There is always a place for the traditions that reminds us that representative debate ought to be lively and engaged — responsive rather than rote. But there is also a place for common sense, and for historical understanding.
To wave the rule against reading speeches like a cudgel, without acknowledging its origins as a guiding convention, is to miss the point of what parliamentary debate is meant to be. The rule was never enshrined to police the letter of delivery but to shape the norms of discourse: to encourage members to speak to each other, to respond to the arguments of their fellows, and to make the chamber a forum of living conversation rather than a public reading room.
When the Leader of the Opposition stood to deliver his address, reading from prepared text or not, he participated in a tradition far older and far richer than a single item in the Standing Orders. The spirited interchange that followed — the rejoinders, the heckling and even the procedural protests — forms the essence of parliamentary life.
It is worth remembering, then, that the rule against reading speeches had always been a guide, not a guillotine; a compass, not a cage.
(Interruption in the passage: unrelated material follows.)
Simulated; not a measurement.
{"formula": "PbF2", "space_group": "Fm-3m", "property": "lattice thermal conductivity", "of": {"temperature_K": 600}, "method": {"name": "the phonons' Boltzmann equation with three-phonon, four-phonon and isotope scattering, and wave-like tunnelling between branches, on forces from r²SCAN", "program": "The DFT code, phono3py 4.13 and FourPhonon 1.3, with our own scripts for the force constants", "known_error": "In our tests near 300 K, some in PBEsol, crystals that were too anharmonic for this method or had imaginary modes came out at 0.3 to 4 times the measured value."}, "notes": ["Wavevectors q are in the reciprocal axes of the conventional cell.", "The vibrations are calculated without spin–orbit coupling, which can shift them with such heavy atoms.", "The remaining notes are on the crystal's structure and ground state.", "Without spin–orbit coupling, the gap in r²SCAN of a halide of Tl or Pb is typically about 10% too narrow.", "With spin–orbit coupling a gap in r²SCAN is usually too narrow, so it needn't be nearer the real one than the gap without."], "caution": "Some of these results are doubtful; see the notes after them.", "values": {"conductivity_W_per_m_K": null}, "structure": {"cell": {"a": 5.921}, "sites": [["Pb", "4a", 0, 0, 0], ["F", "8c", 0.25, 0.25, 0.25]], "relaxed_in": "r²SCAN", "starting_structure": "a measured one from the Crystallography Open Database"}, "measured": ["The measured thermal conductivity of the lattice is 1.4 W/(m K), at 300 K, on a single crystal (Popov et al., Ionics, 2017).", "Defects scatter too, so a real sample's value tends to lie below a perfect crystal's."], "ground_state": {"method": "r²SCAN", "program": "dft", "energy_above_hull_meV_per_atom": 0, "magnetic_order": "none"}, "notes_on_the_results": {"notes": ["The conductivity isn't settled, since in displacements as large as thermal motion's at 600 K the cubic forces are 35.5% of the harmonic ones, and we trust force constants of the lattice at rest only up to 30%. The fitted force constants give no imaginary phonon.", "Its phonons' widths are on average 54.0% of their frequencies, counting none as over 100%, where we trust this perturbation theory only up to 8%. Without four-phonon scattering, whose calculated rates are unsure once they are so high, the mean width would be 29.5%. The solution itself came to 0.90 W/(m K), as a mean over directions. That and the figures below may be far off, and count as no values. In our tests, crystals that were too anharmonic mostly came out at 0.4 to 0.9 times their measured conductivities, but CuI at 4 times. The force constants were fitted to the forces in 70 randomly displaced supercells, with Born charges found by perturbation theory with r²SCAN.", "The heat capacity is 2.36 MJ/(m³ K). In displacements as large as classical thermal motion's, the cubic forces are 35% of the harmonic ones. The strongest bonds set that figure, which says little of a loosely held atom. Over all the modes, most of which carry little heat, the phonons' widths are on average 54.0% of their frequencies, and would be 29.5% without four-phonon scattering. Four-phonon collisions make 34% of the scattering of those that carry the heat.", "Half of the heat is carried by phonons below 40 cm⁻¹, and nine tenths below 175, in a spectrum that reaches 329. Half is carried by free paths of over 2.4 nm, in modes that hold 1.4% of the heat capacity. Half is carried by phonons that are faster than 1.8 km/s, and half by those that live longer than 1.6 ps. These medians follow whichever modes still carry the heat, so more scattering can raise them.", "By frequency, in steps of 20 cm⁻¹ from zero, the shares of the heat are 17, 35, 12, 8, 6, 4, 3, 3, 3 and 5%, with 4% above 200. By branch, counted from the lowest at each wavevector, the first 6 carry 18, 33, 30, 3, 3 and 6%, and the other 3 together 9%.", "These are the 8 modes with the largest shares of the heat on this mesh of 4,913 wavevectors, each with its number of equivalent wavevectors, its frequency, speed and lifetime, and their joint share: branch 3 at q = (1/17, 1/17, 1/17), ×8, 21 cm⁻¹, 3.6 km/s, 9.6 ps, 7.8%; branch 3 at q = (2/17, 0, 0), ×6, 25 cm⁻¹, 3.7 km/s, 7.9 ps, 4.6%; branch 1 at q = (1/17, 1/17, 1/17), ×8, 10 cm⁻¹, 1.8 km/s, 16 ps, 3.1%; branch 2 at q = (1/17, 1/17, 1/17), ×8, 10 cm⁻¹, 1.8 km/s, 16 ps, 3.1%; branch 3 at q = (3/17, 1/17, 1/17), ×24, 40 cm⁻¹, 3.5 km/s, 1.8 ps, 3.0%; branch 3 at q = (2/17, 2/17, 0), ×12, 34 cm⁻¹, 3.5 km/s, 2.9 ps, 2.6%; branch 2 at q = (3/17, 1/17, 1/17), ×24, 19 cm⁻¹, 1.7 km/s, 6.1 ps, 2.4%; branch 1 at q = (3/17, 1/17, 1/17), ×24, 19 cm⁻¹, 1.7 km/s, 5.9 ps, 2.1%. The modes nearest Γ also stand for the longer waves that the mesh misses, so their shares, and those of the lowest frequencies, depend on the mesh. The four-phonon rates are sampled at random, so the lifetime and share of a mode that is scattered mostly that way can be far off.", "It would be 26% higher without four-phonon scattering, the same with one isotope of each element, and the same by relaxation times, which treat every collision as resisting the flow. Tunnelling between modes gives 58% of it, or 0.52 W/(m K), which is left out of the shares of the heat above. Our own correction for the longest sound waves, which phono3py's mesh samples poorly, gives 5% of the conductivity. In grains of 100 nm, whose walls scatter every phonon, it is 0.86 W/(m K), or 96% as much. That includes 0.52 W/(m K) of tunnelling, which was calculated again with the walls' scattering added to the modes' widths. Of the heat in those grains, tunnelling aside, half is carried below 42 cm⁻¹ and nine tenths below 180, and the lowest three branches carry 78%. Tunnelling isn't calculated again for the mean values without four-phonon scattering and with one isotope of each element, but is held at 0.52 W/(m K).", "By the fitted force constants, the lowest optical mode at Γ is 105 cm⁻¹, with 85% of its kinetic energy on F and 15% on Pb; and the lowest mode of the waves that double the cell, at L, is 47 cm⁻¹, moving the atoms mostly across the wavevector, with 100% of its kinetic energy on Pb. A mode can be low because its atoms are heavy, so these shares needn't show which atom is held most loosely.", "At 600 K its phonons are strongly damped. Heat then also shifts their frequencies, which is left out, and can change the value by a third or more.", "A separate calculation of its harmonic spectrum, by frozen waves, found no imaginary mode at its own wavevectors."]}, "run_times": {"this_property": ["Drawing of randomly displaced supercells: 1 s on 4 vCPUs (AMD EPYC).", "r²SCAN single point, 74 runs: from 7 s (18 atoms, 2×2×2 k-mesh) to 24 s (30 atoms, 12 k-points) on 4 vCPUs (AMD EPYC), summing to 14 min.", "r²SCAN DFPT permittivity and Born charges with their ground state (3 atoms, 6×6×6 k-mesh, further k-points of its own for the field's response): 7 s on 4 vCPUs (AMD EPYC).", "phono3py and FourPhonon, phonon Boltzmann transport with three-phonon scattering and randomly sampled four-phonon processes, after a fit of force constants to given forces (3 atoms, 4,913 three-phonon q-points): 95 s on 16 vCPUs (AMD EPYC).", "Together these used 82 vCPU-minutes."]}}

In the end, it was the quality of the debate that mattered not whether every word had been memorised, improvised, or carefully written and read from a prepared script.
To brandish a rule without seemingly understanding its origins or how it is actually applied is rather like citing scripture without having read the book. It may sound impressive in tone, perhaps, but be thin in substance.
(The views expressed in this article are those of the author and do not necessarily reflect the opinions of this newspaper.)